*What to work on*.
- A) List every group of people that, according to the text on the Danish cartoons, the relevant European newspapers have made fun of or taunted in their own cartoons.
- B) Use the text on the Danish cartoons to answer these questions in a few words each.
(i) Of whom is the writer of the opening paragraph not normally a big fan?
(ii) Which Danish newspaper is named?
(iii) What is there a prejudice against in the art of Islam?
======== Text provided
I'm not normally a big fan of Christopher Hitchens, but in discussing the recent crazed reaction of Muslim fundamentalists to some fairly mild cartoons lampooning Mohammed in Denmark he hits the nail right on the head for the most part:
Therefore there is a strong case for saying that the Danish newspaper Jyllands-Posten, and those who have reprinted its efforts out of solidarity, are affirming the right to criticize not merely Islam but religion in general. And the Bush administration has no business at all expressing an opinion on that. If it is to say anything, it is constitutionally obliged to uphold the right and no more. You can be sure that the relevant European newspapers have also printed their share of cartoons making fun of nuns and popes and messianic Israeli settlers, and taunting child-raping priests. There was a time when this would not have been possible. But those taboos have been broken.

Which is what taboos are for. Islam makes very large claims for itself. In its art, there is a prejudice against representing the human form at all. The prohibition on picturing the prophet—who was only another male mammal—is apparently absolute. So is the prohibition on pork or alcohol or, in some Muslim societies, music or dancing. Very well then, let a good Muslim abstain rigorously from all these. But if he claims the right to make me abstain as well, he offers the clearest possible warning and proof of an aggressive intent. This current uneasy coexistence is only an interlude, he seems to say. For the moment, all I can do is claim to possess absolute truth and demand absolute immunity from criticism. But in the future, you will do what I say and you will do it on pain of death.
================
======== Given data
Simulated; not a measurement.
{"property": "core-level binding energies and their shifts (XPS)", "surface": "amorphous Al₂O₃ with 7.2 OH per nm²", "species": "MgCp2 (bis(cyclopentadienyl)magnesium), adsorbed whole. Its Mg is bonded to 4 O of the surface; 1 of its C is bonded to 1 Al of the surface. Within the adsorbate 6 Mg–C bonds opened. Within the slab 1 Al–O bond opened.", "structure_from": "r²SCAN+rVV10 in our DFT code relaxed it, after a search with a learned potential. It's the lowest structure found in which the adsorbate stays whole, and its reactions, which may lead lower, weren't searched for. In that functional it lies at -1.69 eV from the clean slab and the free adsorbate.", "series": ["Core levels after adsorption of the compounds MCp2 on amorphous Al₂O₃ with 7.2 OH per nm², changing the central atom M", "Core levels after adsorption of MgCp2 on hydroxylated amorphous oxides, changing the oxide"], "slab": "The slab was cut from a glass that the learned potential PET-MAD-S 1.6 quenched from the melt, and that r²SCAN+rVV10 relaxed to zero stress. Its lower part is held, and carries three split water molecules. That potential placed the water, and annealed the slab, and r²SCAN+rVV10 then chose among several forms. Here its cell has 36 Al, 61 O, 24 H, Mg and 10 C in all, on 1.11 nm², which makes 0.90 of the added species per nm². This is one patch of 1.1 nm² of one glass, whose sites differ from each other and from other patches'. The clean face is metastable, as a rearranged form of a slab of 111 atoms lies about 1.0 eV lower in r²SCAN+rVV10.", "definition": "A binding energy is the energy that takes one electron out of that atom's core shell, with the other electrons relaxed and the nuclei held, as in the main line of an X-ray photoelectron spectrum (XPS). It counts from the clean face's vacuum level, with the substrate's own lines held where they are on the clean face, as spectra are aligned in practice. A measured spectrum counts from the sample's Fermi level, and so lies several eV lower, so it's the distances between the lines here, the substrate's included, that compare with one. A shift is this line less the other, so that a positive one is a higher binding energy. Its initial-state part is the change in the depth of the shell's Kohn–Sham level without a hole, and its final-state part is the rest, which is negative where the hole is better screened. Satellites, multiplets and vibrations are left out.", "method": "Plane-wave PAW DFT in VASP 6.6.1, in r²SCAN, HSE06 and PBEsol, all on that one structure, with a cutoff of 450 eV, real-space projectors, Gaussian smearing of 0.05 eV, the Γ point, and the Coulomb kernel cut off across the vacuum. The PAW files are Al_GW, O, H, Mg_GW and C. Each energy is the difference of two self-consistent total energies, with and without the hole (ΔSCF). The hole is spherical and has no spin, and the rest of the core is frozen. The runs have no spin. The electron leaves the slab. Our own classical correction turns the thin slab, with a hole in every cell, into a thick solid with one hole. It treats the hole as a charge in a layered dielectric (after Komsa and Pasquarello, Phys. Rev. Lett. 110, 095505, 2013), whose permittivity is the slab's own answer to a field in r²SCAN. With a hole the bands' fillings are held, with few or no empty bands, so VASP's warnings of too few bands and of their order are expected. The energy is minimised until a step gains under 3 meV, or for at most 16 steps (twice, if those still gain over 30), in PBEsol from the ground state's orbitals, and then in each other functional from the last one's. That aims at the state which grows out of the ground state, though where the hole pulls an empty level down, electrons can drift into it. Charges are Bader's, from critic2, and count the hole's own. They're only a rough guide to a shift, since a hole makes its atom's basin swell, and the border between two atoms of one element moves easily. So a species' gain of Bader electrons overstates what the hole draws from the slab, most of all where its atom is bonded to the surface. A bond here is a distance within about 0.4 Å of the sum of two covalent radii.", "scale": "The calculation gives only differences, so each functional is made to match one measured line of each element, which no shift depends on: Mg 2p3/2 at 49.5 eV from the Fermi level in magnesium (as given by the X-Ray Data Booklet), with HSE06 made to match r²SCAN on MgCp2 gas instead; C 1s at 290.84 eV in CH4 gas (as given by Wang and Chong, 2025); O 1s at 539.9 eV in H2O gas (as given by Ozaki et al., 2016); Al 2p3/2 at 72.7 eV from the Fermi level in aluminium (as given by Preobrajenski et al., 2021), with HSE06 made to match r²SCAN on AlCl3 gas instead.", "known_errors": "Our lab check was on OH, water and small molecules on oxides, half of them on TiO₂, and OH on GaN. r²SCAN missed 14 measured shifts between two lines of one element in one sample by 0.30 eV on average, or 11% of their mean size (HSE06 by 0.31 eV and PBEsol by 0.29 eV), and by 1.1 at most, and had the right sign in 14 of the 14 of 0.2 eV or more. It missed 5 distances between lines of unlike elements by 0.28 eV on average, or 0.14% (HSE06 by 0.23 eV and PBEsol by 0.45 eV), and by 0.5 at most. That met our own marks. It had no case like this one, with such a species on this sort of substrate, so these values' errors may be larger. The scale of Mg and Al is set in a metallic crystal, and carries over to other materials less well. On such scales r²SCAN's binding energies of gases were off from measurements by -0.1 to +0.1 eV for Sn, -1.2 to -0.3 eV for Ti, -1.1 to -0.3 eV for Cr, +0.3 to +0.4 eV for Fe and +0.2 to +0.9 eV for Co (at most 0.3%), and no other element was tested. A distance between such a line and another element's has that error too, and shifts between like compounds should be surer. In the tests by which we chose the PAW files, r²SCAN's shifts between molecules differed on average from those of all-electron PySCF, whose whole core relaxes, by 0.29 eV for Mg (12%; 4 molecules; 0.08 eV in the final-state part alone), 0.06 eV for C (1%; 10 molecules; 0.03 eV in the final-state part alone), 0.09 eV for O (6%; 8 molecules; 0.04 eV in the final-state part alone) and 0.11 eV for Al (5%; 6 molecules; 0.07 eV in the final-state part alone). In tests on a few insulators and semiconductors, a line moved by 0.03 eV on average and 0.16 at most with the holes twice as far apart, at the same coverage (21 holes, in PBEsol); by 0.03 eV on average and 0.10 at most with a thicker slab (9 holes, in PBEsol); by 0.01 eV on average and 0.08 at most with a finer k-mesh (15 holes, in PBEsol); by 0.03 eV on average and 0.13 at most with a cutoff of 600 eV and exact projectors (9 holes, in r²SCAN). Between our thin slabs of one compound, the distance of the substrate's own lines from each other varies by up to about 0.4 eV (0.7 in SrTiO₃). No shift of a surface species from a free molecule was checked against measurements, and such a one also has the error of the face's vacuum level. The lines are for this coverage, and include the field of the species in the other cells. In three PBEsol tests outside metals, a quarter of the coverage moved a line by 0.14 to 0.37 eV, or 14 to 27% of the species' change to the vacuum level. A line also depends on its structure: bonds 0.02 Å shorter moved one molecule's Hf 4f by 0.22 eV.", "doubts_on_the_structure": ["It counts as whole, but has 8 Mg–C bonds stretched by over 18%, and so has gone part of the way to a reaction."], "not_calculated": "The lines of 1 further sort of atom in or beside the species.", "substrate": {"about": "Its own lines are of a hole on one atom near the clean slab's middle, which is only 5 Å under its outermost atoms, moved by their initial-state shifts to the mean of that element's atoms there.", "binding_energy_eV": {"Al 2p3/2": {"r²SCAN": 79.2, "HSE06": 79.16, "PBEsol": 78.93}, "O 1s": {"r²SCAN": 536.03, "HSE06": 535.99, "PBEsol": 536.04}}, "standard_deviation_of_those_atoms'_levels_in_r²SCAN_eV": {"Al": 0.38, "O": 0.44}, "electronic_permittivity_in_the_slab's_middle_in_r²SCAN": 2.8, "change_of_the_vacuum_level_from_the_clean_face's_in_r²SCAN_eV": 0.85}, "lines": [{"line": "Mg 2p3/2", "atom": "Mg1", "which_is": "Mg in MgCp2, bonded to 2 C, and to 4 O of the surface", "atoms_like_it_with_itself": 1, "bond_lengths_ang": {"C": [2.29, 2.47], "surface O": [2.03, 2.19, 2.24, 2.27]}, "height_over_the_clean_face's_outermost_heavy_atom_ang": -0.5, "binding_energy_eV": {"r²SCAN": 55.49, "HSE06": 55.61, "PBEsol": 55.22}, "shifts": [{"from": "free MgCp2's Mg bonded to 10 C", "eV": {"r²SCAN": -1.17, "HSE06": -1.05, "PBEsol": -1.28}, "initial-state_part_in_r²SCAN_eV": -0.39, "final-state_part_in_r²SCAN_eV": -0.78}], "in_r²SCAN": {"bader_charge_without_and_with_the_hole_e": [1.69, 2.14], "species'_gain_of_bader_electrons_with_the_hole": 0.2, "correction_for_the_hole's_images_already_included_eV": 2.98}}, {"line": "C 1s", "atom": "C2", "which_is": "C in MgCp2, bonded to H and 2 C, and to Al of the surface", "atoms_like_it_with_itself": 1, "bond_lengths_ang": {"H": [1.09], "C": [1.45, 1.46], "surface Al": [2.08]}, "height_over_the_clean_face's_outermost_heavy_atom_ang": 0.3, "binding_energy_eV": {"r²SCAN": 288.35, "HSE06": 288.4, "PBEsol": 288.48}, "shifts": [{"from": "free MgCp2's C bonded to H, 2 C and Mg", "eV": {"r²SCAN": -1.62, "HSE06": -1.61, "PBEsol": -1.6}, "initial-state_part_in_r²SCAN_eV": -0.81, "final-state_part_in_r²SCAN_eV": -0.81}], "in_r²SCAN": {"bader_charge_without_and_with_the_hole_e": [-0.52, -1.38], "species'_gain_of_bader_electrons_with_the_hole": 0.15, "correction_for_the_hole's_images_already_included_eV": 3.05}}, {"line": "C 1s", "atom": "C3", "which_is": "C in MgCp2, bonded to H, 2 C and Mg", "atoms_like_it_with_itself": 2, "bond_lengths_ang": {"H": [1.08], "C": [1.41, 1.44], "Mg": [2.47]}, "height_over_the_clean_face's_outermost_heavy_atom_ang": 0.3, "binding_energy_eV": {"r²SCAN": 287.91, "HSE06": 287.97, "PBEsol": 288.02}, "shifts": [{"from": "free MgCp2's C bonded to H, 2 C and Mg", "eV": {"r²SCAN": -2.06, "HSE06": -2.04, "PBEsol": -2.06}, "initial-state_part_in_r²SCAN_eV": -1.05, "final-state_part_in_r²SCAN_eV": -1.01}], "in_r²SCAN": {"bader_charge_without_and_with_the_hole_e": [-0.27, -1.3], "species'_gain_of_bader_electrons_with_the_hole": 0.11, "range_of_the_like_atoms'_initial-state_shifts_from_this_one_eV": [0.0, 0.08], "correction_for_the_hole's_images_already_included_eV": 3.08}}, {"line": "C 1s", "atom": "C4", "which_is": "C in MgCp2, bonded to H and 2 C", "atoms_like_it_with_itself": 4, "bond_lengths_ang": {"H": [1.08], "C": [1.38, 1.43]}, "height_over_the_clean_face's_outermost_heavy_atom_ang": 1.8, "binding_energy_eV": {"r²SCAN": 288.35, "HSE06": 288.42, "PBEsol": 288.42}, "shifts": [{"from": "free MgCp2's C bonded to H, 2 C and Mg", "eV": {"r²SCAN": -1.62, "HSE06": -1.59, "PBEsol": -1.66}, "initial-state_part_in_r²SCAN_eV": -0.71, "final-state_part_in_r²SCAN_eV": -0.91}], "in_r²SCAN": {"bader_charge_without_and_with_the_hole_e": [-0.11, -1.25], "species'_gain_of_bader_electrons_with_the_hole": 0.13, "range_of_the_like_atoms'_initial-state_shifts_from_this_one_eV": [-0.02, 0.18], "correction_for_the_hole's_images_already_included_eV": 3.12}}, {"line": "C 1s", "atom": "C5", "which_is": "C in MgCp2, bonded to H and 2 C", "atoms_like_it_with_itself": 3, "bond_lengths_ang": {"H": [1.08], "C": [1.41, 1.41]}, "height_over_the_clean_face's_outermost_heavy_atom_ang": 0.8, "binding_energy_eV": {"r²SCAN": 287.85, "HSE06": 287.9, "PBEsol": 287.94}, "shifts": [{"from": "free MgCp2's C bonded to H, 2 C and Mg", "eV": {"r²SCAN": -2.12, "HSE06": -2.11, "PBEsol": -2.14}, "initial-state_part_in_r²SCAN_eV": -1.17, "final-state_part_in_r²SCAN_eV": -0.95}], "in_r²SCAN": {"bader_charge_without_and_with_the_hole_e": [0.01, -1.24], "species'_gain_of_bader_electrons_with_the_hole": 0.11, "range_of_the_like_atoms'_initial-state_shifts_from_this_one_eV": [-0.12, 0.02], "correction_for_the_hole's_images_already_included_eV": 3.1}}, {"line": "O 1s", "atom": "O6", "which_is": "surface O bonded to 3 Al, and to Mg of the species", "atoms_like_it_with_itself": 2, "bond_lengths_ang": {"Al": [1.78, 1.83, 2.02], "species Mg": [2.27]}, "height_over_the_clean_face's_outermost_heavy_atom_ang": -2.6, "binding_energy_eV": {"r²SCAN": 535.85, "HSE06": 535.81, "PBEsol": 535.89}, "shifts": [{"from": "the substrate's own line", "eV": {"r²SCAN": -0.18, "HSE06": -0.19, "PBEsol": -0.15}, "initial-state_part_in_r²SCAN_eV": -0.12, "final-state_part_in_r²SCAN_eV": -0.06}], "in_r²SCAN": {"bader_charge_without_and_with_the_hole_e": [-1.67, -0.96], "range_of_the_like_atoms'_initial-state_shifts_from_this_one_eV": [0.0, 0.1], "correction_for_the_hole's_images_already_included_eV": 2.81}}, {"line": "Al 2p3/2", "atom": "Al7", "which_is": "surface Al bonded to 4 O, and to C of the species", "atoms_like_it_with_itself": 1, "bond_lengths_ang": {"O": [1.87, 1.88, 1.93, 1.96], "species C": [2.08]}, "height_over_the_clean_face's_outermost_heavy_atom_ang": -1.6, "binding_energy_eV": {"r²SCAN": 79.32, "HSE06": 79.27, "PBEsol": 79.08}, "shifts": [{"from": "the substrate's own line", "eV": {"r²SCAN": 0.12, "HSE06": 0.11, "PBEsol": 0.14}, "initial-state_part_in_r²SCAN_eV": 0.4, "final-state_part_in_r²SCAN_eV": -0.28}], "in_r²SCAN": {"bader_charge_without_and_with_the_hole_e": [2.47, 2.72], "correction_for_the_hole's_images_already_included_eV": 2.9}}, {"line": "O 1s", "atom": "O8", "which_is": "surface O bonded to H and 2 Al, and to Mg of the species", "atoms_like_it_with_itself": 1, "bond_lengths_ang": {"H": [0.99], "Al": [1.88, 1.93], "species Mg": [2.19]}, "hydrogen_bonds": ["donated to O, 1.83 Å from the H"], "height_over_the_clean_face's_outermost_heavy_atom_ang": -1.3, "binding_energy_eV": {"r²SCAN": 537.36, "HSE06": 537.31, "PBEsol": 537.3},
================
*Replies*.
- A)
- nuns
- popes
- messianic Israeli settlers
- child-raping priests

- B)
(i) Christopher Hitchens
(ii) Jyllands-Posten
(iii) Representing the human form at all